Document extract:
BEGIN

I have been asked several times in the past 24 hours, "Have you heard from her yet?" No, I haven't. They were told cell phones probably would not work where they were going...2 1/2 hours north east of Managua...and that the only communication might be an internet cafe. So I dutifully check email. When I do hear, I will let you know.
Rose has gone into her "Mamma's gone frump." She gets like this when Aleene is not around. I suppose I don't help matters because the level of activity slows down considerably when she is gone. I run for groceries only if I have to and when home I am writing or watching TV or sleeping. Yesterday I ventured out to Target to get dog food and some other Target items. No stops; just in the van, up the road, and back. The car wash lines were huge, so I put off getting gas too. Came back home and ate a salad and watched navy videos. I have a video of the FDR that was shot the first year I was aboard. Frank McGee from NBC News...remember him?...narrated a one hour piece that is all flight deck...in fact, that is its title. I have only had this tape about two years and I think this is the third time I watched it. Too many memories. I cry when I see familiar faces of the pilots and officers I knew on the flight deck. They haven't aged a bit and I have...not fair.

END

Exercise brief:
According to the blog post on Aleene's absence, what is the title of the one-hour piece narrated by Frank McGee?

Data extracts:
BEGIN

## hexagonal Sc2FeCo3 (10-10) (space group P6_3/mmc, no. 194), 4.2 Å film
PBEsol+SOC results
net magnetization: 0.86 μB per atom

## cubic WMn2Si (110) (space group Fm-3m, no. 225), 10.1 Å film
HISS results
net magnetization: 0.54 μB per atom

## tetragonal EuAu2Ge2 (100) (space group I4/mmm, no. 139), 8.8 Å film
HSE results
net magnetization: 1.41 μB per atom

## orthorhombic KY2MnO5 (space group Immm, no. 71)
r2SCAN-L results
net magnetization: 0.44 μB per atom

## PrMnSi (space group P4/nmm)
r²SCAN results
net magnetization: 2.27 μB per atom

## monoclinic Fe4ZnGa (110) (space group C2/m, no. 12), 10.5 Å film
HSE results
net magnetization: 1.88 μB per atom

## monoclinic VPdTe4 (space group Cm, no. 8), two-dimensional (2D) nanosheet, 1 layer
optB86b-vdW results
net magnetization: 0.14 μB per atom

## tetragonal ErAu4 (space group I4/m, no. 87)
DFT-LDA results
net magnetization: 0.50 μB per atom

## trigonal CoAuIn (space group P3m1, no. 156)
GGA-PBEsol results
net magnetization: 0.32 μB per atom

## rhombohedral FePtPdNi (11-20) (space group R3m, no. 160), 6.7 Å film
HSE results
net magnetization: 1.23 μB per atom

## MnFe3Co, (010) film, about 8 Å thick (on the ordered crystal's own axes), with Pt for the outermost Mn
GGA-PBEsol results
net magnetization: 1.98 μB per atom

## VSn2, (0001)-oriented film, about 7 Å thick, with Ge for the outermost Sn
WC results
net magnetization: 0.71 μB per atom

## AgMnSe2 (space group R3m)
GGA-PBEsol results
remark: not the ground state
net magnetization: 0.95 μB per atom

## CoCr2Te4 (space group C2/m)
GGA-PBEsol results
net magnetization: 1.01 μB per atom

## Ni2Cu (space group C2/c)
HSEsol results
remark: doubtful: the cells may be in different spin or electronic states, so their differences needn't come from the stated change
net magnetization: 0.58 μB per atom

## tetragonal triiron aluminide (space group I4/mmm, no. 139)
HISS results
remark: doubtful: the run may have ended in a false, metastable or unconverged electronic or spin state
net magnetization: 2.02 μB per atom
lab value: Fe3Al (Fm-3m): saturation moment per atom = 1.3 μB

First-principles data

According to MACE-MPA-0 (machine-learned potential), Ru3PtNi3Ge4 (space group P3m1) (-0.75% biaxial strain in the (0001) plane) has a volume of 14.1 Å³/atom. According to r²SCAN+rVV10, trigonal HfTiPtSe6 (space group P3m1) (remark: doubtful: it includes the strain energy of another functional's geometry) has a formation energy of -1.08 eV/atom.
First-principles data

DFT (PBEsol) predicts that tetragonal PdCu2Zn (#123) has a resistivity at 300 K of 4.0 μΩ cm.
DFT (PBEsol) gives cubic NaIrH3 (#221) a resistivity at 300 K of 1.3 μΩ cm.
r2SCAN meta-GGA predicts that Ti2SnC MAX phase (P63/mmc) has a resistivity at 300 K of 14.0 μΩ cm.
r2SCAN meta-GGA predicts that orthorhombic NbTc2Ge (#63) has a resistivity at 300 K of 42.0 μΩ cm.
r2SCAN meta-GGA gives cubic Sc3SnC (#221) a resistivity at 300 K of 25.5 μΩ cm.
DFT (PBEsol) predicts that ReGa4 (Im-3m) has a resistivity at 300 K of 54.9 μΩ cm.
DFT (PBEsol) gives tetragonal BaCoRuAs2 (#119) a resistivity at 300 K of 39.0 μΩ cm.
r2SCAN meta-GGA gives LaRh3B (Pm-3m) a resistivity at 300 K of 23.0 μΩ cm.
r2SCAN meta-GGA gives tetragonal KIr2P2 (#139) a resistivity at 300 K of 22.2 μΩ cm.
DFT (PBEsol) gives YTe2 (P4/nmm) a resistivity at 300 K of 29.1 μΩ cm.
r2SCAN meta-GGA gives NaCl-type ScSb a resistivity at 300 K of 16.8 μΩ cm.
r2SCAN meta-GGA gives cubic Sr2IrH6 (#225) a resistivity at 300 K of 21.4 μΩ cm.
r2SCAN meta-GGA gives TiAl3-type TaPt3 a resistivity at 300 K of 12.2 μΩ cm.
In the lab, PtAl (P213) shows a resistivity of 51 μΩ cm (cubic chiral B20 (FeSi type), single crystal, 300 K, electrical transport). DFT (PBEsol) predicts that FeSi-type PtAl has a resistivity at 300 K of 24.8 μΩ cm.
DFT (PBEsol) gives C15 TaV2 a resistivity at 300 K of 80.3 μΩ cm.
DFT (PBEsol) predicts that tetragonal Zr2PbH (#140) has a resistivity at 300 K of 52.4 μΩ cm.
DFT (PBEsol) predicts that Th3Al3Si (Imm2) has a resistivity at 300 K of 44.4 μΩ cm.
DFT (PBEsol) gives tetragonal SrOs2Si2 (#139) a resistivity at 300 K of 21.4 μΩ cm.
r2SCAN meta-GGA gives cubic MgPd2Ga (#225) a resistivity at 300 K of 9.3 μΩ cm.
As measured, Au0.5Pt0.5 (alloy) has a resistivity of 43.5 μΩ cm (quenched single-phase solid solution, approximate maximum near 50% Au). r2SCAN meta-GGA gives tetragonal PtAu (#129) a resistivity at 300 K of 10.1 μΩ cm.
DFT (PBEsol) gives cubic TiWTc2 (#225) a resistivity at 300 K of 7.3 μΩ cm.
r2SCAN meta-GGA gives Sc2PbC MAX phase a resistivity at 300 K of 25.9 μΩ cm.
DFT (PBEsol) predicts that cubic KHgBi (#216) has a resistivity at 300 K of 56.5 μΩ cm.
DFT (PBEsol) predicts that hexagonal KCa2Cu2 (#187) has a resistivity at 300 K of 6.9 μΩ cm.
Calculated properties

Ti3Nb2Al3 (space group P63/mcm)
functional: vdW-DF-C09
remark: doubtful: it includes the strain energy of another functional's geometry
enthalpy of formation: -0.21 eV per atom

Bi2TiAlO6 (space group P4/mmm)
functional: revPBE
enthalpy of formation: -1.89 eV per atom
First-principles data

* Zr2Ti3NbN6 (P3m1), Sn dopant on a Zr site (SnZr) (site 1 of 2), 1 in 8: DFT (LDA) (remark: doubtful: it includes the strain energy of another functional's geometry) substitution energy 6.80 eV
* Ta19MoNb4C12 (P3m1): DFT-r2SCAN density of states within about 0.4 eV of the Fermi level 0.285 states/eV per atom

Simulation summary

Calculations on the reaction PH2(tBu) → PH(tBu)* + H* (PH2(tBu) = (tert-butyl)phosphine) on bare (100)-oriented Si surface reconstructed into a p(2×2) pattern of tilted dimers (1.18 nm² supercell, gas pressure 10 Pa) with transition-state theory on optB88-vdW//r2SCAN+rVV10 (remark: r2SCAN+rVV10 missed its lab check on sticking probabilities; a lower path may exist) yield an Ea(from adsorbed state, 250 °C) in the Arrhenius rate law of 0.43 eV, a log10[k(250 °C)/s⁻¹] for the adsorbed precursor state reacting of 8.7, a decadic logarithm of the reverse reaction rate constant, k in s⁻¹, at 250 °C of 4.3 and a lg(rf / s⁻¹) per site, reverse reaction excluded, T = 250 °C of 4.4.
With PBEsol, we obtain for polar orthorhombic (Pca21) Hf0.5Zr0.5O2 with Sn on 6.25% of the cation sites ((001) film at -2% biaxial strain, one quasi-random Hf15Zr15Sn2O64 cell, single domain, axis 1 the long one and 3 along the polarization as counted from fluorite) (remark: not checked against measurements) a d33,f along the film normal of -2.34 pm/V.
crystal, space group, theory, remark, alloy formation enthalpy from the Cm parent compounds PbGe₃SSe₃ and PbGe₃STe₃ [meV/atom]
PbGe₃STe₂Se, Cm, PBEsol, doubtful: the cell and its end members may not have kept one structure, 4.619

END
BEGIN

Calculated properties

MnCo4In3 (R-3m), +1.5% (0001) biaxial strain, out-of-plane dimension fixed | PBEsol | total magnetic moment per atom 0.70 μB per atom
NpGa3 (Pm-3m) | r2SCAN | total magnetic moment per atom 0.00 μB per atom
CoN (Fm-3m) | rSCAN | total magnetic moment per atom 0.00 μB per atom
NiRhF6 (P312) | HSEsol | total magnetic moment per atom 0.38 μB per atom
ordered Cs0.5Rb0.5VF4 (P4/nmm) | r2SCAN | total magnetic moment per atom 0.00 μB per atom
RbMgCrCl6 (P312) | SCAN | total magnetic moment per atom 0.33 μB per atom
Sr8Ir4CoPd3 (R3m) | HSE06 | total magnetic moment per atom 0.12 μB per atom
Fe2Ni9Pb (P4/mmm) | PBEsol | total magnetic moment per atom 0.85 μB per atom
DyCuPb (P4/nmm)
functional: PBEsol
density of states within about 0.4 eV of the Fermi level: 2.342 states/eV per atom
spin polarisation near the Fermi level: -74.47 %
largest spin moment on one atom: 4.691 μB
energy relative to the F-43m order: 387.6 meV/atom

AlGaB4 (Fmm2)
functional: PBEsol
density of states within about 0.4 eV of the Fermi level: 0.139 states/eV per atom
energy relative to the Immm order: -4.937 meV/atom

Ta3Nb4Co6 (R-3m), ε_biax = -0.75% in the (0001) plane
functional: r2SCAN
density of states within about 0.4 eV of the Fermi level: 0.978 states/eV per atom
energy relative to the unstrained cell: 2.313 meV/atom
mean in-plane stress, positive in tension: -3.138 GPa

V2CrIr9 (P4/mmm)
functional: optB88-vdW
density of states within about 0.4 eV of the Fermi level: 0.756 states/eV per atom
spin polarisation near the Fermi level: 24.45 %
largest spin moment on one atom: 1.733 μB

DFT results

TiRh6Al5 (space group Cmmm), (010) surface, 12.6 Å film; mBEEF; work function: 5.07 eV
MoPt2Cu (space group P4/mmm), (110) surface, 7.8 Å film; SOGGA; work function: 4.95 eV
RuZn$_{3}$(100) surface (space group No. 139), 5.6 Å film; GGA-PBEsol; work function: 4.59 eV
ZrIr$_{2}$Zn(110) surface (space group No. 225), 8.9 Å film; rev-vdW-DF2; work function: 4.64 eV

END

Solved problem:
Flight Deck